## Exercise description
In the notes on game tree searching, what approximate branching factor is given for chess?

## Document section
--
1. Game tree searching

the diagram shows that it is blacks turn to move
- a positive score for black indicates a good move
- +∞ indicates a win for black
- 0 indicates a neutral position
- any value <0 indicates a good position for white
we assume that white evaluates the board in exactly the same way as black
if black chooses move 1, white will respond with move a
- we can see that white is attempting to minimise the score
- whereas black is attempting to maximise the score

2. Minimax algorithm

def minimax (colour, board):
    if gameOver(board) or lookedFarEnough(board):
        return evaluateScore(board)
    moves = getLegalMoves(colour, board)
    if colour == black:
       score = -infinity;
       for i in moves:
           score = max(minimax(white, makeMove(board, i)),
                       score)
    else:
       score = +infinity;
       for i in moves:
           score = min(minimax(black, makeMove(board, i)),
                       score)
    return score

we assume
- getLegalMoves returns a list of legal moves
- makeMove(board, i) applies a move, i , to a board and returns the new board
also assume evaluateScore will return a reasonably accurate score based on the board position
however there is a paradox here:
- we need an accurate evaluateScore function
- yet if it were really accurate we wouldn't need to look ahead!

3. Evaluation functions

are the limitation to game tree searching
- often an evaluation function reports a good score for a potential board position in the future
- when we get to that position and look ahead the picture may not look as good!
often called a local maximum, rather similar to hill climbing

4. Returning to Game tree searching

examine the first game tree diagram
notice that black calculates the score for move 1, as +10
- when it examines move 2 (it can remember the previous score)
- it examines move C which white might play, and it sees this score as 0
at this point the search algorithm is able to conclude:
- there is no point in examining move, d, since no matter what score it might deliver, white can still make move, c
- and the score for move, c, is worse that the score for move 1
- so there is no point black choosing move, 2, and therefore no point examining move, d

5. AlphaBeta algorithm

implements the previous optimisation
- the AlphaBeta algorithm always returns the same results as the minimax algorithm, only it is more efficient
it is significantly more efficient than the minimax algorithm when the game has a high branching factor
- for example chess has an approximate branching factor of 20
  - very roughly 20 different moves can be played at each board position
Alphabeta also is more efficient if the first move it examines is a good move, as this is likely to cut off many subsequent poor moves

6. AlphaBeta

remember a low value score is good for white
remember a high value score is good for black
the parameter, alpha , is the best move for white
- initially set to ∞
- low value is good
the parameter, beta , is the best move for black
- initially set to -∞
- high value is good

def alphaBeta (colour, board, alpha, beta):
    if gameOver(board) or lookedFarEnough(board):
        return evaluateScore(board)
--
## Provided material

{"compound": "ZrHf3N4", "space_group": "Cmmm", "method": "PW91", "calculated energy gap [eV]": 0.00}
{"compound": "MgZnO2", "space_group": "#156", "system": "biaxial ε∥ = -1%, (0001) plane", "experiment": "Mg0.5Zn0.5O (alloy): band gap = 4.5 eV (film, metastable solid solution)", "method": "PBE0@PBE", "calculated energy gap [eV]": 4.08}
{"compound": "Fe4TeSO12", "space_group": "#65", "method": "HSEsol", "calculated energy gap [eV]": 0.00}
{"compound": "FeCo2Pd5", "space_group": "#6", "method": "PW91", "calculated energy gap [eV]": 0.00}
--
## Task answer
Approximately 20, meaning very roughly 20 different moves can be played at each board position.